Neither Go, Rust, Ruby, Java or C# has ever clicked for me.
So here I am :)
So, after looking into new and up and coming "better C's" like Odin and Jai, I then found Nim.
I will never say anything negative about Jai (except that it's not actually available). A friend of mine watches all the Jai videos. I'm glad to see someone else recognizes brilliance.
But Nim fits an important niche: Migration paths from C++ and Python. Because of the easy interop, you don't have to re-write an entire program all at once. It's amazing how many devs don't understand why that matters.
If I were coding a giant program from scratch, there are lots of languages that I would consider, including Nim. But I'm not a Nim zealot. I use it because it's productive (Python-like syntax), fast (to compile and to run), conceptually simple, and gives me a way to migrate co-workers' code to a modern language gradually.

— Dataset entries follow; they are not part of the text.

formula & symmetry & system & functional & remark & result & observed \\
\hline
hexagonal zinc selenide & - & - & GGA-PBEsol & - & a 3.974 Å; length of lattice vector c 6.530 Å; mass density 5.368 g cm⁻³; average nearest-neighbor distance 2.438 Å; shortest interatomic distance 2.438 Å & a = 3.996, c = 6.55 Å (wurtzite), density = 5.26 g/cm³ (wurtzite, 300 K) \\
TaWN$_{2}$ & Pmm2, No. 25 & - & GGA-PBEsol & - & a 2.866 Å; lattice parameter b 2.886 Å; length of lattice vector c 15.00 Å & - \\
calcite-type zinc carbonate & - & zinc-site antimony (SbZn), 1 of 8 replaced & GGA-PBE & - & a 4.745 Å; length of lattice vector c 15.95 Å; average bond length at the dopant site (6 nearest neighbors) 2.428 Å; change in cell volume per atom 5.829 % & - \\
H-phase Ti$_{2}$AlN & - & - & GGA-PBEsol & - & a 2.966 Å; length of lattice vector c 13.53 Å & a = 2.989, c = 13.614 Å (powder) \\
antimony telluride & R-3m, No. 166 & - & PBE+D3(BJ) & - & a 4.272 Å; length of lattice vector c 29.87 Å & a = 4.258, c = 30.516 Å (tellurantimony) \\
D022 zirconium trialuminide & - & - & GGA-PBE & - & a 3.959 Å; length of lattice vector c 9.018 Å; mass density 4.046 g cm⁻³; average nearest-neighbor distance 2.799 Å; shortest interatomic distance 2.799 Å & ZrAl3 (tetragonal, I4/mmm): density = 4.1 g/cm³ \\
CaB$_{2}$SnO$_{6}$ & R-3, No. 148 & tin-site aluminum (AlSn), 1 of 4 replaced & GGA-PBE & - & a 4.881 Å; length of lattice vector c 16.27 Å; average bond length at the dopant site (6 nearest neighbors) 1.957 Å; change in cell volume per atom -2.035 % & - \\
Ge3N4 & I-43d & C substituting for N, 1 in 16 & GGA-PBE & - & a 6.902 Å; average bond length at the dopant site (3 nearest neighbors) 1.919 Å; change in cell volume per atom 1.032 % & - \\
rock-salt lanthanum arsenide & - & arsenic-site tin (SnAs), 12.5% Sn doping & GGA-PBEsol & - & a 6.151 Å; average bond length at the dopant site (6 nearest neighbors) 3.148 Å; change in cell volume per atom 2.043 % & - \\
Ga$_{3}$PAs$_{2}$ & P3m1, No. 156 & - & GGA-PBEsol & - & a 3.948 Å; length of lattice vector c 9.671 Å; mass density 4.960 g cm⁻³; average nearest-neighbor distance 2.399 Å; average distance from Ga to its 4 nearest neighbors 2.418 Å & - \\
HgZnTe$_{2}$ & P3m1, No. 156 & - & GGA-PBEsol & - & a 4.435 Å; length of lattice vector c 7.326 Å; mass density 6.936 g cm⁻³; average nearest-neighbor distance 2.685 Å; shortest interatomic distance 2.636 Å & - \\
Sc$_{3}$In$_{2}$N$_{5}$ & C2/m, No. 12 & - & GGA-PBEsol & - & a 10.63 Å; lattice parameter b 3.216 Å; length of lattice vector c 7.820 Å; mass density 6.166 g cm⁻³; average nearest-neighbor distance 2.231 Å; β angle of the conventional unit cell 118.9 deg & - \\
Sb2Se2Te & - & As substituting for Te in a sheet, 1 in 7 & GGA-PBE & - & a 4.130 Å; distance between the outermost atomic planes 7.235 Å; average bond length at the dopant site (6 nearest neighbors) 2.979 Å; areal strain based on area per atom -1.038 % & - \\
lithium fluoride & - & - & GGA-PBEsol & - & a 4.006 Å & a = 4.02 Å (X-ray diffraction) \\
ZrTi$_{2}$N$_{3}$ & Immm, No. 71 & - & r²SCAN & - & a 3.088 Å; lattice parameter b 4.383 Å; length of lattice vector c 9.274 Å; mass density 6.060 g cm⁻³; average nearest-neighbor distance 2.136 Å; shortest interatomic distance 2.108 Å & - \\
zirconium nitride & Cmcm, No. 63 & nitrogen-site carbon (CN), 25% C-doped, under -1.5% (11-20) epitaxial strain & GGA-PBEsol & - & a 3.232 Å; lattice parameter b 5.400 Å; length of lattice vector c 5.360 Å; average bond length at the dopant site (6 nearest neighbors) 2.269 Å; change in cell volume per atom 1.201 % & - \\
GaInSb2 & P3m1 & - & GGA-PBE & - & a 4.532 Å; length of lattice vector c 7.483 Å; mass density 5.340 g cm⁻³; average nearest-neighbor distance 2.745 Å; average distance from In to its 4 nearest neighbors 2.836 Å & - \\
NiO & Fm-3m & F substituting for O, 1 in 16 & GGA-PBEsol & doubtful: the cells may be in different spin or electronic states, so their differences needn't come from the stated change & a 4.136 Å; average bond length at the dopant site (6 nearest neighbors) 2.150 Å; change in cell volume per atom 3.115 % & - \\
Sc$_{6}$CdIn & P-6m2, No. 187 & indium-site zinc (ZnIn), 1 of 6 replaced & GGA-PBEsol & - & a 6.315 Å; length of lattice vector c 5.108 Å; average bond length at the dopant site (12 nearest neighbors) 3.096 Å; change in cell volume per atom -0.694 % & - \\
w-boron nitride & P6₃mc & zinc substitutional on boron, 1/18 substitution & GGA-PBEsol & - & a 2.576 Å; length of lattice vector c 4.275 Å; average bond length at the dopant site (4 nearest neighbors) 1.832 Å; change in cell volume per atom 4.381 % & - \\
GeSi$_{2}$O$_{6}$ & C2, No. 5 & - & GGA-PBE & - & a 8.803 Å; lattice parameter b 4.998 Å; length of lattice vector c 5.572 Å; β angle of the conventional unit cell 90.65 deg & - \\
Nb4C3 & R-3m & O substituting for C (site 2 of 2), 1 in 12 & GGA-PBEsol & - & a 3.134 Å; length of lattice vector c 30.27 Å; average bond length at the dopant site (6 nearest neighbors) 2.305 Å; change in cell volume per atom 0.209 % & - \\
Zn2SiGeAs4 & I-4 & Al substituting for Si, 1 in 4 & r²SCAN & - & a 5.627 Å; length of lattice vector c 11.17 Å; average bond length at the dopant site (4 nearest neighbors) 2.436 Å; change in cell volume per atom 0.543 % & - \\
TiSSe & P3m1 & - & PBE+D3(BJ) & - & a 3.419 Å; length of lattice vector c 17.16 Å; mass density 4.556 g cm⁻³; average nearest-neighbor distance 2.450 Å; mean spacing of neighbouring layers 5.721 Å & - \\
NbMoSSe$_{3}$ & P3m1, No. 156 & - & rev-vdW-DF2 & - & a 3.338 Å; length of lattice vector c 12.73 Å & - \\
NiBrI & R3m & - & PBE+D3(BJ) & - & a 3.784 Å; length of lattice vector c 18.30 Å & - \\
tetragonal iron telluride & P4/nmm, No. 129 & - & rev-vdW-DF2 & - & a 3.616 Å; length of lattice vector c 6.474 Å; mass density 7.198 g cm⁻³; average nearest-neighbor distance 2.566 Å; mean spacing of neighbouring layers 6.474 Å & a = 3.825, c = 6.291 Å (PbO structure), density = 6.8 g/cm³ \\
Cd$_{5}$Se$_{3}$Te$_{2}$ & Imm2, No. 44 & - & GGA-PBE & - & a 4.492 Å; lattice parameter b 22.47 Å; length of lattice vector c 6.329 Å; mass density 5.479 g cm⁻³; average nearest-neighbor distance 2.711 Å; shortest interatomic distance 2.674 Å & - \\
Cu2ZnPbS4 & I-4 & - & GGA-PBEsol & - & a 5.449 Å; length of lattice vector c 10.91 Å & - \\
Zr3NbMo2N6 & Cm & - & r²SCAN & - & a 15.54 Å; lattice parameter b 3.106 Å; length of lattice vector c 5.713 Å; mass density 7.737 g cm⁻³; average nearest-neighbor distance 2.200 Å; β angle of the conventional unit cell 90.42 deg & - \\
ZrTi2C3 & P-3m1 & B substituting for C (next to 3 Ti and 3 Zr), 1 in 12 & r²SCAN & - & a 3.173 Å; length of lattice vector c 7.725 Å; average bond length at the dopant site (6 nearest neighbors) 2.293 Å; change in cell volume per atom 0.918 % & - \\
Sn3Se2S4 & - & Zr substituting for Sn (site 1 of 2) in a sheet, 1 in 12 & GGA-PBE & - & a 6.505 Å; lattice parameter b 11.28 Å; distance between the outermost atomic planes 3.287 Å; average bond length at the dopant site (6 nearest neighbors) 2.650 Å; areal strain based on area per atom 0.114 % & - \\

The "problem" with Odin and Jai is mainly that they are both in the initial stages of development and still taking shape, so we don't know how they will turn out..
Also, they say that it takes 10 years or so for a language to become mature enough to be really useful, so considering that Nim is currently 9 years old (2008 - 2017) ...
It is important to me that whatever language I am about to choose, that it has proven itself, and has some kind of community built around it. It doesn't have to be huge, though.